Lovely while it lasts
IT HAS undeniably
been lovely, and we hate to spoil the fun just as you head for the beach.
But it is high time that investors took a more sceptical look at the world’s
soaring stockmarkets. In America in particular, the current bull run has
been astonishing. Although prices have risen pretty steadily since the
crash of 1987, the really giddy growth has been crammed into the past 21/2
years. Wall Street’s rise since late 1994 has added $5 trillion to the
value of shares, creating paper riches for millions of Americans. How long
can such loveliness last?
Nobody really knows. Just over a year ago investors were holding their breath as the Dow Jones Industrial Average pushed towards the 6,000 mark. It is now over 8,200 and looks set at this rate to top 10,000 in 1998. Last December Alan Greenspan worried aloud about the market’s “irrational exuberance”. But even the Fed’s chairman has now been silenced by the Dow’s further rise. Calling the top of a surging bull market is clearly a mug’s game, for a newspaper no less than for a central banker.
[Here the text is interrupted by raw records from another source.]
First-principles data

W₂NbZrN₄ [P6̄m2] | HSE06 | density of states within about 0.4 eV of the Fermi level 0.185 states/eV per atom
VTiSrO₅ [C2/c] | TASK | density of states within about 0.4 eV of the Fermi level 0.206 states/eV per atom | spin polarisation near the Fermi level 98.28 % | largest spin moment on one atom 0.950 μB
Pt₂La₃ [R3̄] | r²SCAN | density of states within about 0.4 eV of the Fermi level 0.910 states/eV per atom
LaB2C2 [P4/mbm] | SCAN | density of states within about 0.4 eV of the Fermi level 0.183 states/eV per atom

DFT results

According to r2SCAN meta-GGA, a N dopant on an O site (N(O)) (site 1 of 3) in FeSeO4 in Pmn2_1 (12.5% N) (remark: not the ground state) has a calculated widest gap near the Fermi level of 0.916 eV and a calculated gap between filled and empty levels of 0.232 eV.
According to TASK, a neutral interstitial Kr atom (Kr(i)) in GaBP2 in P-4m2 (32-atom cell) has a calculated widest gap near the Fermi level of 0.655 eV and a calculated gap between filled and empty levels of 0.655 eV.
According to r2SCAN meta-GGA, a neutral S vacancy (site 2 of 4) in CdZnS2 in Cm (32-atom cell) has a calculated widest gap near the Fermi level of 2.310 eV and a calculated gap between filled and empty levels of 2.310 eV.
According to HSE06 hybrid DFT, an Y dopant on a Ca site (Y(Ca)) (8-fold site) in Ca4IrO6 in R-3c (1 in 16) has a calculated widest gap near the Fermi level of 2.713 eV, a calculated gap between filled and empty levels of 0.260 eV, a net spin moment of the cell of 3 μB and a largest spin moment on one atom of 0.557 μB.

compound & space group & functional & result \\
\hline
CsCl-type RuSi & Pm-3m & DFT-r2SCAN & cell volume per atom 12.3 Å3/atom \\
Ag$_{2}$InAu & #123 & DFT-PBE & mean density of states in a window of roughly ±0.2 eV centred on E$_{F}$ 0.295 states/eV per atom; average electron speed at the Fermi level 11.44 10⁵ m/s \\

DFT results

| formula | space group | system | experiment | functional | remark | result |
|---|---|---|---|---|---|---|
| trigonal VSiC₂ | P3m1 | (112̄0) surface plane, 4.7 Å film | - | PBEsol | - | surface formation energy 2.42 J/m2 |
| α-MnTe | - | (101̄0) surface plane, 7.3 Å film | bulk MnTe (NiAs type, P63/mmc): band gap 1.27 eV | PBE | not the ground state | theoretical energy gap 0.00 eV |
| HfTiVN3 | P3m1 | O substituting for N (next to 3 Hf and 3 Ti), 16.7% O | - | PBE | - | N(E) within ~0.4 eV of E_F 0.526 states/eV per atom |
| hexagonal ordered Ta₀.₅Nb₀.₅N | P6̄ | - | - | AM05 | doubtful: it includes the strain energy of another functional's geometry | ΔH_f -1.46 eV/atom |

First-principles data

## Ge (P3̄m1, No. 164), neutral interstitial oxygen (Oᵢ), 36-atom supercell at +1.5% (0001) epitaxial strain
DFT (PBEsol) results
largest shift of a host atom: 0.419 Å

## rhombohedral LaAlO₃ (R3̄c, No. 167), yttrium replacing lanthanum (Y_{La}), 1 out of 8
hybrid DFT (HSE06) results
calculated widest gap near the Fermi level: 5.716 eV
calculated gap between filled and empty levels: 5.716 eV
measured: undoped LaAlO3 (R-3c): band gap = 5.6 eV (single crystal, optical measurement)

## Pt₂GeSi (Pmc2₁, No. 26)
PET-MAD-S 1.6 (machine-learned potential) results
remark: without LO-TO splitting
highest zone-center phonon: 360 cm-1

## (010)-oriented HfTi₃N₂ surface (Amm2, No. 38), thickness t = 3.5 Å
DFT (r2SCAN) results
density of states within about 0.2 eV of the Fermi level: 0.830 states/eV per atom

## (110)-oriented ZrTiO₄ surface (C2/m, No. 12), thickness t = 7.4 Å
DFT (r2SCAN) results
surface energy: 0.79 J/m2

## Ti₈AlVC₃N₃ (P3m1, No. 156)
DFT (PBEsol) results
remark: doubtful: it includes the strain energy of another functional's geometry
formation energy: -1.14 eV/atom

## vacancy-ordered double perovskite Cs2WCl6 (Fm-3m), (111) surface, 12.2 Å film
DFT (PBEsol) results
remark: doubtful: the average over energy may be far from the value at the Fermi level itself, and can even change the other way
density of states within about 0.2 eV of the Fermi level: 1.507 states/eV per atom

## Mg₂ZnCl₆ (C2/m, No. 12), two-dimensional structure, 1 ML
PBE+D3(BJ) results
mean distance to the nearest neighbour: 2.487 Å
height between the outermost atoms: 2.780 Å
lattice constant a: 3.593 Å
lattice constant b: 18.65 Å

Simulation summary

At the DFT-PBE level, Al2 C4 Mo3 Nb3 (space group P-3m1, No. 164) shows a mean atomic volume of 13.0 Å³ per atom.

At the LAK level, bcc iron (remark: doubtful) shows a mean atomic volume of 12.6 Å³ per atom. In experiments on Fe (Im-3m), the volume is 11.73 Å³/atom (diffraction).

According to SevenNet-l3i5 (machine-learned potential), Al1 As4 Ga3 (space group P3m1, No. 156) has a mean atomic volume of 23.8 Å³ per atom.

At the DFT-PBEsol level, fluorite-type cobalt disilicide (space group Fm-3m, No. 225) (+2.4% (001) biaxial strain) shows a mean atomic volume of 12.8 Å³ per atom. Experimentally, unstrained CoSi2 (Fm-3m) has a volume of 12.87 Å³/atom (diffraction).

At the PET-OMAD-S (machine-learned potential) level, Hf2 N3 Ti1 (space group C2/m, No. 12) (ε_[001] = +1.2%, uniaxial) shows a mean atomic volume of 10.8 Å³ per atom.

At the DFT-PBEsol level, CoPtNi2Si4 (space group Pm) (+1% uniaxial strain along [001]) shows a mean atomic volume of 12.5 Å³ per atom.

According to DFT-PBE, Hf1 Si4 Ti2 W1 (space group Pm, No. 6) has a mean atomic volume of 15.3 Å³ per atom.

According to GFN1-xTB (tight binding), Al1 As2 Ga1 (space group Cm, No. 8) (ε_[100] = +0.8%, uniaxial) has a mean atomic volume of 22.9 Å³ per atom.

According to r²SCAN+D3(BJ), α-BeCl2 (space group Ibam) (-1% biaxial strain in the (100) plane) has a mean atomic volume of 21.6 Å³ per atom. Measurements on unstrained BeCl2 (Ibam) find a volume of 22.58 Å³/atom (diffraction).

At the DFT (LDA) level, Nb1 P2 Ta1 (space group Imm2, No. 44) shows a mean atomic volume of 15.3 Å³ per atom.

At the Stillinger-Weber (force field) level, CdZn2S3 (space group P3m1) (-3.6% uniaxial strain along [1-100]) shows a mean atomic volume of 21.0 Å³ per atom.

At the DFT-PBEsol level, Cr1 Hf1 N3 V1 (space group I4mm, No. 107) (remark: doubtful) shows a mean atomic volume of 9.7 Å³ per atom.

There is, however, a far more dangerous sort of game that mugs can play. This is the game of piling into shares at prices that the economic fundamentals simply do not support. In such a case investors are merely betting that the market is going to rise before it falls, and—the entertaining and nail-biting part—that they will find someone more gullible to sell to just when the time is right.
Most recent stockmarket commentary has focused on the fear that the American economy is in danger of overheating and that this will force Mr Greenspan to snuff out inflation by raising interest rates. But a Fed-engineered slowdown is only one of the ways in which the bull run might end. An equally likely outcome is simply that growth will not be strong enough for long enough to justify present stockmarket prices. To see why, it helps to recall some elementary facts about the setting of share prices.
A little light number-crunching
To justify the present mighty run, bulls point out that America’s economy is in better shape than ever: low inflation, low interest rates, booming growth after 61/2 years of expansion and so forth. The trouble with all this is that the value of shares today has nothing to do with the past. Their value represents the market’s guess of how much profit American firms will generate in the future.
In the end two things determine the price of a share: the amount of cash investors expect to receive from the company’s earnings, and the difference between that amount and the income investors could earn by choosing instead to place their money in a safer fixed-interest investment. How justified do Wall Street’s current valuations look in the light of present earnings and interest rates?
Long-term interest rates are presently running at around 6.5%. In the past investors have, on average, demanded an extra five percentage points or so to compensate for the extra risk of holding shares. One cheering theory holds that today’s investors, many of them baby-boomers investing over long periods for their retirement, are no longer so unhappy about the short-term volatility of stocks compared with bonds.
But even if this were true, and the risk premium had fallen by half to 21/2%, shareholders would have to earn a return of 9% a year to justify current valuations. At present the firms listed in the S&P 500, America’s biggest publicly traded companies, are paying dividends of around $115 billion a year, only around 1.6%. Of course, this paltry dividend yield does not include the capital gains that investors expect in future. Ultimately, though, such increases must be backed up by rising dividends. To justify current prices those dividends will have to grow fast (by about 71/2% a year, it turns out) to generate a reasonable return. And since inflation is currently running at around 3% a year, firms’ profits must rise by 4-5% in real terms indefinitely.
To many bulls this seems easy (see article). The profits of America’s non-financial companies have been growing by 19% a year during the current expansion. But this is hardly a guide to future performance. Since profits tend to be low during recessions, they rebounded sharply as America’s recovery took hold. Now, though, the recovery is no longer new. With the expansion beginning to moderate, and labour markets tightening, firms’ output cannot grow faster than productivity without reigniting inflation.
There is of course a delightful notion that productivity in America is in the throes of a secular rise, thanks to the spread of information technology, deregulation and globalisation—and to the virtuous interaction of these things. Although official numbers do not yet support this case, the difficulty of measuring productivity accurately in a service-driven modern economy is widely acknowledged. Even so, for investors to base their expectations on such anecdotal evidence is perilous in the extreme. Historically, real productivity growth has risen at 2-21/2%. It would have to rise by twice as much to deliver the needed 4-5% growth in real profits.
There is a third way—beyond growth in output or growth in productivity—for firms to increase their flow of profits, and therefore buoy up share prices. They can also, if workers oblige, divert a bigger share of their revenues from wages into profits. Economists are having a lively debate as to whether this diversion is taking place, and to what degree. But even if it is taking place, it must be close to its limits in an economy at pretty full employment. After years of holding steady, unit labour costs have been on the rise, which means that wage increases are at last beginning to outstrip productivity gains.
As befits a bit of light number-crunching to take to the beach, much of the foregoing could be written on the back of an envelope. And as proponents of rational expectations love to point out, the market knows all. In this case, it certainly seems to know something The Economist has missed. Still, our best wishes for the holiday season.